Look through the data below and show every line that includes "PBEsol".

Stored data:

• • • • • • •

Simulation summary

tetragonal Zn2Cu (P4/nmm, #129) ((001)-plane biaxial strain: -1.2%) was studied in PET-OMat-S (machine-learned potential), where its V/N equals 13.7 Å³ per atom.

Measurements on unstrained NiMoO4 (P2/c) find a highest zone-centre phonon of 852 cm⁻¹ (polycrystal, 295 K, Raman spectroscopy). Within HSE, wolframite-type nickel(II) molybdate (P2/c, #13) ((010)-plane biaxial strain: +1%) (remark: not the ground state; without LO-TO splitting) is found to have a highest optical phonon frequency at Γ of 890 1/cm.

Within PBE0, chalcopyrite CdGeP2 (I-42d) (+1% biaxial strain in the (001) plane, other dimensions held) (remark: without LO-TO splitting) is found to have a highest optical phonon frequency at Γ of 386 1/cm.

Within r²SCAN, rhombohedral PtCu3 (R-3m, #166) (same cell size and shape as PtNi3) is found to have an average nearest-neighbor distance of 2.502 Å and a ⟨dNN⟩ (Cu site, 12-fold coordination) of 2.568 Å.

Within HSE, rhombohedral Zn5S3SeTe (R3m, #160) is found to have a calculated bandgap of 1.18 eV.

Within r2SCAN0, orthorhombic KAgO2 (Pmmm, #47) is found to have a calculated lowest direct band-gap energy E_dir of 3.794 eV.

cubic Rb5Li3O4 (P-43m, #215) was studied in DFT-LDA (remark: doubtful: it includes the strain energy of another functional's geometry), where its formation energy referenced to the Fm-3m phases of Li2O and Rb2O equals 398.0 meV atom⁻¹.

Within GFN1-xTB (tight binding), trigonal In4P2AsSb (P3m1, #156) is found to have a V/N of 28.6 Å³ per atom.

tetragonal MgHgGe2As4 (I-4, #82) was studied in optB88-vdW, where its V/N equals 26.5 Å³ per atom.

cubic CuInSn (F-43m, #216) was studied in PET-OMAD-S (machine-learned potential), where its V/N equals 21.0 Å³ per atom.

Sn3Pb3S2Se4 (C2) (-1% biaxial strain in the (010) plane) was studied in r²SCAN (remark: without LO-TO splitting), where its highest optical phonon frequency at Γ equals 206 1/cm.

rhombohedral Ti2GaN (R-3m, #166) was studied in PET-OMat-S (machine-learned potential), where its C44 equals 79.91 GPa, its ν (Hill average) equals 0.257, its polycrystalline longitudinal sound velocity equals 6.686 km s⁻¹, its transverse elastic wave velocity in the polycrystal equals 3.825 km s⁻¹ and its Debye temperature from elastic constants equals 535.5 K.

Within HSE, cubic CrCu3 (Pm-3m, #221) (remark: not the ground state) is found to have a bulk modulus of 107 GPa.

VSe (P63/mmc) (+1% uniaxial strain along [0001]) was studied in r²SCAN (remark: not the ground state; without LO-TO splitting), where its highest optical phonon frequency at Γ equals 249 1/cm.

hexagonal Ti2Se (P6_3/mmc, #194) (same cell size and shape as Hf2Se) was studied in CHGNet 0.3.0 (machine-learned potential), where its lowest optical-branch frequency at the BZ center (negative for an imaginary mode) equals 23.65 1/cm.

tetragonal zirconium orthogermanate (I4_1md, #109) was studied in MS1, where its reciprocal of the direction-averaged inverse hole effective mass equals 1.787 mₑ.

cubic Mn6InGaC2 (Fm-3m, #225) (uniaxial [001] strain of +1%) was studied in PET-OMat-S (machine-learned potential), where its lowest optical-branch frequency at the BZ center (negative for an imaginary mode) equals 120.0 1/cm.

SrPbO3 (R-3) was studied in SevenNet-0 (machine-learned potential), where its Hill shear modulus equals 35.20 GPa, its E_Hill equals 93.87 GPa, its C11 equals 157.5 GPa, its C12 equals 87.16 GPa, its C13 equals 61.17 GPa and its C33 equals 124.9 GPa.

Within DD-RSH-CAM, monoclinic LaY2F3At6 (Cm, #8) is found to have a calculated lowest direct band-gap energy E_dir of 3.591 eV.

Within r²SCAN, orthorhombic ScInO3 (Pna2_1, #33) is found to have a me* of 0.38 mₑ.

Within PBEsol+D3(BJ), orthorhombic CsH2I (Pmmn, #59) is found to have a calculated lowest direct band-gap energy E_dir of 4.228 eV.

Within r²SCAN, cubic aluminium orthovanadate (F-43m, #216) is found to have a V/N of 20.9 Å³ per atom.

Within PET-OMAD-S (machine-learned potential), Mg4STe3 (R3m) is found to have a Hill shear modulus of 11.94 GPa, an E_Hill of 32.42 GPa, a C11 of 56.66 GPa, a C12 of 29.09 GPa, a C13 of 26.56 GPa and a C33 of 63.92 GPa.

tetragonal BaPdZn2Si (I4mm, #107) was studied in PET-OMat-S (machine-learned potential), where its V/N equals 21.3 Å³ per atom.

Computed values

Calculations on Ag at a substitutional site in diamond (C) with HSE06 yield a ZPL energy for hole capture by the -1 charge state of 3.37 eV, a relaxation energy for hole capture in charge state -1 of 0.14 eV, an average phonon energy ⟨ħω⟩ for hole trapping at a defect of charge -1 of 101 meV, a Huang–Rhys factor (lower bound) for hole capture in the -1 charge state of 1.4, a classical nonradiative hole-trapping barrier (defect charge -1 before capture) of 18.50 eV and an Eem (radiative h⁺ capture, initial charge -1) of 3.23 eV.

Calculations on the Mo monomer on Co(0001) with a quarter of the first-layer atoms replaced by Zr with transition-state theory on RPBE (remark: not checked against measurements; functionals disagree on its spin; the added element's arrangement is assumed; the prefactor is assumed, and may be tenfold off) yield an atomic exchange rate per path, adatom with surface atom, at 25 °C of 1.6e-11 s⁻¹, an atomic exchange rate per path, adatom with surface atom, at 100 °C of 8.3e-07 s⁻¹, an atomic exchange rate per path, adatom with surface atom, at 250 °C of 0.19 s⁻¹ and an atomic exchange rate per path, adatom with surface atom, at 400 °C of 180 s⁻¹.

Calculations on Ca on In's site in bixbyite In2O3 (Ia-3) (charge 0, spin 1/2, on the In site with 6 O at a mean 2.18 Å, about C1 symmetry) with r²SCAN on HSE06 geometries (remark: a lower, rearranged state exists) yield a summed spin population Σρ(Ca) of 0.00 electrons, a summed spin population Σρ(In) of -0.03 electrons and a summed spin population Σρ(O) of 1.03 electrons.

Calculations on the aqueous oxidation of the Si-Si bond of SiH3-SiH3 (a cluster model of silicon) by H2O2 with NH3 (3 additional explicit water molecules, 1 M preassociated etchant, stepwise oxidation) with ωB97M-V/C-PCM//B3LYP-D4 (remark: this method missed its lab check; the change with temperature is unreliable) yield a base-10 logarithm of the per-bond Eyring rate in s⁻¹ at 80 °C and a pre-associated etchant concentration of 1 mol L⁻¹ of -1.4.

With r²SCAN+rVV10, we obtain for TiO2 in the rutile structure with Al on 1 of the Ti sites and F on 1 of the O sites in 8 formula units (film orientation: (110), in-plane lattice: clamped to SnO2, space group: P1, configuration: lowest in energy found) (remark: not checked against measurements) an effective co-ordination number of titanium of 4.5, a largest Ti displacement magnitude u_max from ideal positions of 0.36 angstrom, a largest O displacement magnitude u_max from ideal positions of 0.18 angstrom and a largest F displacement magnitude u_max from ideal positions of 0.26 angstrom.

With RPBE//rev-vdW-DF2, we obtain for NbI4 (Cmc21) (remark: on a k-mesh that can miss the band edges) a theoretical band gap of 0.47 eV.

Calculations on the gas-phase dissociation AlBr3(OMe2) → AlBr2(OMe2) + Br with ωB97M-V//ωB97X-D3(BJ) (remark: not checked against measurements) yield a bond dissociation energy at 0 K of 4.58 eV.

With r²SCAN on HSE06 geometries, we obtain for a Mn atom occupying a Hf lattice site in m-HfO2 (charge 0, spin 3/2, about C1 symmetry, nucleus: O with 1 Mn at 2.03 Å and 3 Hf at 2.16 to 2.27 Å, 2.03 Å from the atom with the most spin) (remark: in a test radical the isotropic part was over 25% off the all-electron value) a ¹⁷O Fermi contact term of 0.21 MHz and a ¹⁷O dipolar hyperfine coupling T (A∥ = a_iso + 2T) of 1.75 MHz.

Calculations on the Si(CH3)3(OC(CH3)(CHC(CH3)(O)))/Ir(111) adsorption system with detailed balance with unit sticking on rev-vdW-DF2 (remark: this method missed its lab check on binding energies) yield a log10 k_des(200 °C) in s⁻¹ of -2.0, a log10 k_des(300 °C) in s⁻¹ of 2.0 and a log10 k_des(400 °C) in s⁻¹ of 4.8.

With HSE06 on r²SCAN geometries, we obtain for a Zn atom (bonded to 4 O; 3.02 Å from the defect) at an O vacancy holding one H (charge +1; as H on metal; the missing O was bonded to 2 In and 2 Zn; nearest metals Zn at 1.9 Å, In at 2.1 Å, In at 2.5 Å, Zn at 3.0 Å and Ga at 3.4 Å) in amorphous 1:1:2 indium-gallium-zinc oxide (remark: such values missed their lab check; a learned potential made the glass) a C_Q (e²qQ/h) of ⁶⁷Zn of 33.0 MHz.

Calculations on a (001) superlattice of perovskite SrTiO3 and BaZrO3 (2 and 2 cation planes in turn, stress-free, space group Pc) with HSE06 on r²SCAN+rVV10 geometries (remark: not checked against measurements) yield a theoretical band gap of 4.36 eV.

With B2GP-PLYP-D3(BJ)//ωB97X-D3(BJ), we obtain for the gas-phase dissociative electron attachment e⁻ + GaMe3(NH3) → GaMe2(NH3) + CH3⁻ (remark: not checked against measurements) a 0 K thermochemical threshold energy of 3.36 eV.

DFT results

1. monoclinic Nb6C5 (C2/m): r²SCAN+rVV10//rev-vdW-DF2 (remark: not checked against measurements) heat of formation -0.72 eV per atom
2. Magnéli phase Ti6O11: optB88-vdW//rev-vdW-DF2 (remark: not checked against measurements; has imaginary modes; open d shells are described poorly without a U) heat of formation -3.28 eV per atom [measured: formation enthalpy -5248.1 kJ/mol, or -3.1996 eV/atom (298 K)]
3. Nb2N (#162): RPBE on r²SCAN geometries heat of formation -0.81 eV per atom [measured: formation enthalpy -255.6 kJ/mol, or -0.8832 eV/atom (298.15 K, combustion bomb calorimetry)]
4. Mo4O11 (#14): r²SCAN+rVV10//rev-vdW-DF2 (remark: not checked against measurements; has imaginary modes) heat of formation -2.12 eV per atom [measured: formation enthalpy -2834 kJ/mol (mP60, single crystal, 298.15 K, derived from peritectic phase equilibrium)]
5. orthorhombic WO2: rev-vdW-DF2 (remark: not checked against measurements) heat of formation -2.08 eV per atom [measured: WO2 (P21/c): formation enthalpy -570 kJ/mol, or -1.97 eV/atom (298 K)]
6. α-alane (AlH3): optB88-vdW//rev-vdW-DF2 (remark: not checked against measurements) heat of formation -0.12 eV per atom [measured: formation enthalpy -12 kJ/mol (298 K, calorimetry)]
7. RuTi (#221): r2SCAN meta-GGA heat of formation -0.85 eV per atom [measured: formation enthalpy -154 kJ/mol, or -0.7981 eV/atom (calorimetry)]
8. Cu2P7 (#12): rev-vdW-DF2 (remark: not checked against measurements) heat of formation (from solid Cu and black phosphorus) -0.12 eV per atom
9. skutterudite-type NiP3: rev-vdW-DF2 (remark: not checked against measurements) heat of formation (from solid Ni and black phosphorus) -0.33 eV per atom
10. B20 CoSi: rev-vdW-DF2 in VASP heat of formation -0.59 eV per atom [measured: formation enthalpy -100.4 kJ/mol (298 K)]
11. Hf2Al3 (#43): RPBE//rev-vdW-DF2 heat of formation -0.42 eV per atom
12. Pt2Si3 (P63/mmc): RPBE//rev-vdW-DF2 (remark: has imaginary modes) heat of formation -0.50 eV per atom
13. NiSi2 (#225): rev-vdW-DF2 in VASP heat of formation -0.34 eV per atom [measured: formation enthalpy -20.7 kcal/mol (CaF2 type)]
14. rocksalt TaC (#225): r²SCAN+rVV10//rev-vdW-DF2 (remark: not checked against measurements) heat of formation -0.72 eV per atom [measured: formation enthalpy -34.1 kcal/mol (298.15 K)]
15. MoOCl3 (#14): r²SCAN+rVV10//rev-vdW-DF2 (remark: not checked against measurements; has imaginary modes; open d shells are described poorly without a U) heat of formation (from solid Mo and O₂ gas and Cl₂ gas) -1.42 eV per atom
16. PdF4 (#43): RPBE//rev-vdW-DF2 (remark: not checked against measurements; counts from a falsely ferromagnetic state of an element) heat of formation -1.08 eV per atom
17. Nb2B3 (#63): RPBE//rev-vdW-DF2 (remark: not checked against measurements) heat of formation -0.77 eV per atom
18. cementite-type Pd3Si: r²SCAN+rVV10//rev-vdW-DF2 (remark: counts from a falsely ferromagnetic state of an element) heat of formation -0.61 eV per atom [measured: formation enthalpy -253 kJ/mol (298 K)]
19. RhP3 (Im-3): optB88-vdW//rev-vdW-DF2 (remark: not checked against measurements) heat of formation (from solid Rh and black phosphorus) -0.58 eV per atom
20. HfBr3 (P63/mcm): rev-vdW-DF2 (remark: not checked against measurements; has imaginary modes; open d shells are described poorly without a U) heat of formation (from solid Hf and Br₂ gas) -1.55 eV per atom
21. NiAl (Pm-3m): PBEsol on r²SCAN geometries heat of formation -0.67 eV per atom [measured: formation enthalpy -118 kJ/mol (β′, 298 K)]
22. Ta6Zn7 (#166): optB88-vdW//rev-vdW-DF2 (remark: not checked against measurements) heat of formation -0.07 eV per atom
23. δ-MoN (P63mc): optB88-vdW//rev-vdW-DF2 (remark: not checked against measurements) heat of formation -0.57 eV per atom [measured: MoN (phase not stated): formation enthalpy -70 kJ/mol]
24. V2C (Pbcn): optB88-vdW//rev-vdW-DF2 (remark: not checked against measurements) heat of formation -0.51 eV per atom [measured: V2C (phase not stated): formation enthalpy -147.5 kJ/mol (298 K)]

• • • • • • •

◆ Output of the task
Within PBEsol+D3(BJ), orthorhombic CsH2I (Pmmn, #59) is found to have a calculated lowest direct band-gap energy E_dir of 4.228 eV.
21. NiAl (Pm-3m): PBEsol on r²SCAN geometries heat of formation -0.67 eV per atom [measured: formation enthalpy -118 kJ/mol (β′, 298 K)]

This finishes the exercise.